Scan the records below, and wherever a line has the word "basal", pull it out.

::: RECORDS SUPPLIED

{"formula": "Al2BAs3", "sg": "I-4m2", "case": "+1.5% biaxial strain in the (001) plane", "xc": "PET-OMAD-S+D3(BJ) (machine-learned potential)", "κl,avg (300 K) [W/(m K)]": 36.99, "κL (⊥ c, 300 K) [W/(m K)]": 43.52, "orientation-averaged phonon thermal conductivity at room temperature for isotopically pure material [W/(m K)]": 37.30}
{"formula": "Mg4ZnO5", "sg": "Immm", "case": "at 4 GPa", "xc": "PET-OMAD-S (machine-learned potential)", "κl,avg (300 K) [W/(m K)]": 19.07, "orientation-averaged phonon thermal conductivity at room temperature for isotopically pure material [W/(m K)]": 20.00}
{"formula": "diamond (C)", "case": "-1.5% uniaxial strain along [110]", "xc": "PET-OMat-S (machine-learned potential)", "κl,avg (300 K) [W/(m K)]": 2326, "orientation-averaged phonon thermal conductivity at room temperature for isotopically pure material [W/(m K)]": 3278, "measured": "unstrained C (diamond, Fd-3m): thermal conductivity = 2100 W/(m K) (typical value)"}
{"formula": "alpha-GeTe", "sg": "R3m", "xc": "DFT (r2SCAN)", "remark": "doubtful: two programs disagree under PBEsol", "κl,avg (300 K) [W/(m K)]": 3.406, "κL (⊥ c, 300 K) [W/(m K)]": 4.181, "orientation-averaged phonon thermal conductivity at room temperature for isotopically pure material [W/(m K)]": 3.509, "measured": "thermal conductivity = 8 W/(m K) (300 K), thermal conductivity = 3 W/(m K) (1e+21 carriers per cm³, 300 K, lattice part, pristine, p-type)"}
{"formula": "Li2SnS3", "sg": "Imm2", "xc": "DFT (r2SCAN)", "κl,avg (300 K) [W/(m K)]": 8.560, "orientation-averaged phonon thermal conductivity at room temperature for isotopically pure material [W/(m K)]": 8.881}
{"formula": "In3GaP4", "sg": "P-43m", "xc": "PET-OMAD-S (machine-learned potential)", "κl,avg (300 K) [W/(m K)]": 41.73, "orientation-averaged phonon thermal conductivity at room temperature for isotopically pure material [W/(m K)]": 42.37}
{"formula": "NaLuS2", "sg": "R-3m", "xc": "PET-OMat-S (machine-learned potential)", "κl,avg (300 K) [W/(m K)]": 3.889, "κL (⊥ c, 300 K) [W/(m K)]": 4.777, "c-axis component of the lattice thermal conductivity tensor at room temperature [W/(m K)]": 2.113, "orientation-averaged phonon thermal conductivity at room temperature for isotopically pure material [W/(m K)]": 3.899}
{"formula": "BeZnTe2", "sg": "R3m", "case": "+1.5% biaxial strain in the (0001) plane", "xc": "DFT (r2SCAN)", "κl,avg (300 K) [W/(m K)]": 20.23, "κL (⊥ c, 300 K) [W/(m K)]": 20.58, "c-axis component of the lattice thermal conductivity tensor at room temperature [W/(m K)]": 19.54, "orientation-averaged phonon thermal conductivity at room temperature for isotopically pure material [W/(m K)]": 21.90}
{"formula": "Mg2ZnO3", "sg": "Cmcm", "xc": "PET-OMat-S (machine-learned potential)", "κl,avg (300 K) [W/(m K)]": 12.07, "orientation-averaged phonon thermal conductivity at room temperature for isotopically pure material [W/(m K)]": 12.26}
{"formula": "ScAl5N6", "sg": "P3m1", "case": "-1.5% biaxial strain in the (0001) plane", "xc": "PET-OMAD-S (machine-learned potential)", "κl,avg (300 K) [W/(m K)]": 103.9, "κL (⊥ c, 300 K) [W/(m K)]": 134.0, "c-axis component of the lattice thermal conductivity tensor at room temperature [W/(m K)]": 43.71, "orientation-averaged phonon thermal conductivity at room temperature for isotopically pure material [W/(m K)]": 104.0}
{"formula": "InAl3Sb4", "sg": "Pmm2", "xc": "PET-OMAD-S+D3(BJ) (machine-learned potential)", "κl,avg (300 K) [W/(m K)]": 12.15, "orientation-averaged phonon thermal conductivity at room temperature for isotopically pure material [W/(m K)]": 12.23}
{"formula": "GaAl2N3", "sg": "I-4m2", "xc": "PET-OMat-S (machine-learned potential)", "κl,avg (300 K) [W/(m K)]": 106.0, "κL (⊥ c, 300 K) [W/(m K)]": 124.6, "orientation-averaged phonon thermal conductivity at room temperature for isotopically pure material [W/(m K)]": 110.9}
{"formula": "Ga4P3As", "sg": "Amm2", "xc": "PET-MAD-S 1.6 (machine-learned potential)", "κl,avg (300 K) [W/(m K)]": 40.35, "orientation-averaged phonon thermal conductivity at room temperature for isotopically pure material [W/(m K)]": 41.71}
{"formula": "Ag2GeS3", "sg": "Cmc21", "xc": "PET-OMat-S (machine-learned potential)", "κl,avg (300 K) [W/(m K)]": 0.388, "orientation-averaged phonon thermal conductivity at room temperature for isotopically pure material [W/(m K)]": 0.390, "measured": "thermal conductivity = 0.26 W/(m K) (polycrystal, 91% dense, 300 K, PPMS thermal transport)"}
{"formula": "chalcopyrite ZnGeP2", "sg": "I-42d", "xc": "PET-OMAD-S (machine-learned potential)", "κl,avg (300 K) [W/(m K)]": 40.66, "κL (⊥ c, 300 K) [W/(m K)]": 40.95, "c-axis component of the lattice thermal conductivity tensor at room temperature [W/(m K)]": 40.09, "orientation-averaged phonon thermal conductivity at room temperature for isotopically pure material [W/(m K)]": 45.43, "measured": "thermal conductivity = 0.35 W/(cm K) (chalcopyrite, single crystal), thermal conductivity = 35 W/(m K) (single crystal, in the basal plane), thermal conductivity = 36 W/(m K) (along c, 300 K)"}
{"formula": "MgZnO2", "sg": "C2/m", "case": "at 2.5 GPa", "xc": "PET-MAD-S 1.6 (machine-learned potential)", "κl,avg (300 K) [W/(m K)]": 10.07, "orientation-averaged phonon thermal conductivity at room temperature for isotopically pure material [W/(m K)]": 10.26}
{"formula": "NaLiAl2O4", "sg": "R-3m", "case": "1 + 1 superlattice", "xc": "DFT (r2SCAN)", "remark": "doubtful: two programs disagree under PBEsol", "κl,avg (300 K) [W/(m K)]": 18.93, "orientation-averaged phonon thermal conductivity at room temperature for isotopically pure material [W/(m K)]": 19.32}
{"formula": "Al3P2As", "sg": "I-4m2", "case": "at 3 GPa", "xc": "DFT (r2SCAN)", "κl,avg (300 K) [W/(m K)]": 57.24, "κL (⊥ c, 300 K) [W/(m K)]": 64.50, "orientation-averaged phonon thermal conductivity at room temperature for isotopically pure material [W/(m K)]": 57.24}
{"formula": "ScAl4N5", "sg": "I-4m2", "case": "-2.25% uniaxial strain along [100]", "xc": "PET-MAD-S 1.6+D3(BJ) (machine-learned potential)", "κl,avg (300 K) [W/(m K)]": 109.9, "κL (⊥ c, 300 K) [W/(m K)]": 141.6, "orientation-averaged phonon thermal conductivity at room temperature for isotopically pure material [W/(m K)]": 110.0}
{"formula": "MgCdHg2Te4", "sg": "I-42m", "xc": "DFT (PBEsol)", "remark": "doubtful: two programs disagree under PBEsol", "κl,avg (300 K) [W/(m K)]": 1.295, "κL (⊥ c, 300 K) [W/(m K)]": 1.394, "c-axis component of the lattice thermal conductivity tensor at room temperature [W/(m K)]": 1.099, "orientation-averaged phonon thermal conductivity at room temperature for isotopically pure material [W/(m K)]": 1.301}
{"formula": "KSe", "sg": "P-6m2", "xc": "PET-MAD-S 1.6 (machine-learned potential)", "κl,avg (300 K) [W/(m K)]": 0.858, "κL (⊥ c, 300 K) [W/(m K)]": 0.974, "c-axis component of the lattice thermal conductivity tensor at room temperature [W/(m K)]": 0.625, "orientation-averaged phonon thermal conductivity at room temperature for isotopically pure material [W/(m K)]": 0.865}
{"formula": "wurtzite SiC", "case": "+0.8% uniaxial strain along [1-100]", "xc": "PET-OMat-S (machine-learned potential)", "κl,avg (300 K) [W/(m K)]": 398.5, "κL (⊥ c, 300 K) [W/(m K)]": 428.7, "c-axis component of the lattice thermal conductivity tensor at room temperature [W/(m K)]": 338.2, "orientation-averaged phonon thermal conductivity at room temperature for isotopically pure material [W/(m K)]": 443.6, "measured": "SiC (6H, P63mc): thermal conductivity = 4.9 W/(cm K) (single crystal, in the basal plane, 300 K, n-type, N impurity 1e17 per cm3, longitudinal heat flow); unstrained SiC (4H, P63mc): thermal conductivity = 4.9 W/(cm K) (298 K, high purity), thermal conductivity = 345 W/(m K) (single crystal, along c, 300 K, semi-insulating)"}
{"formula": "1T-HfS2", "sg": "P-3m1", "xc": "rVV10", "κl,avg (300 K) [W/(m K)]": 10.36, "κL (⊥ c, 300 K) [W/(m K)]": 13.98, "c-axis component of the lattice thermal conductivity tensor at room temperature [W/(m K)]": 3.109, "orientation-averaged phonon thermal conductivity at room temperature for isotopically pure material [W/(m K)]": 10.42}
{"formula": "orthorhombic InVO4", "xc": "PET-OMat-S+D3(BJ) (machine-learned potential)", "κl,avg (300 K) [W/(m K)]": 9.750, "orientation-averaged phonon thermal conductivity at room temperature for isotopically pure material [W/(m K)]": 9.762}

::::::

| SOLUTION TO THE PROBLEM |
{"formula": "chalcopyrite ZnGeP2", "sg": "I-42d", "xc": "PET-OMAD-S (machine-learned potential)", "κl,avg (300 K) [W/(m K)]": 40.66, "κL (⊥ c, 300 K) [W/(m K)]": 40.95, "c-axis component of the lattice thermal conductivity tensor at room temperature [W/(m K)]": 40.09, "orientation-averaged phonon thermal conductivity at room temperature for isotopically pure material [W/(m K)]": 45.43, "measured": "thermal conductivity = 0.35 W/(cm K) (chalcopyrite, single crystal), thermal conductivity = 35 W/(m K) (single crystal, in the basal plane), thermal conductivity = 36 W/(m K) (along c, 300 K)"}
{"formula": "wurtzite SiC", "case": "+0.8% uniaxial strain along [1-100]", "xc": "PET-OMat-S (machine-learned potential)", "κl,avg (300 K) [W/(m K)]": 398.5, "κL (⊥ c, 300 K) [W/(m K)]": 428.7, "c-axis component of the lattice thermal conductivity tensor at room temperature [W/(m K)]": 338.2, "orientation-averaged phonon thermal conductivity at room temperature for isotopically pure material [W/(m K)]": 443.6, "measured": "SiC (6H, P63mc): thermal conductivity = 4.9 W/(cm K) (single crystal, in the basal plane, 300 K, n-type, N impurity 1e17 per cm3, longitudinal heat flow); unstrained SiC (4H, P63mc): thermal conductivity = 4.9 W/(cm K) (298 K, high purity), thermal conductivity = 345 W/(m K) (single crystal, along c, 300 K, semi-insulating)"}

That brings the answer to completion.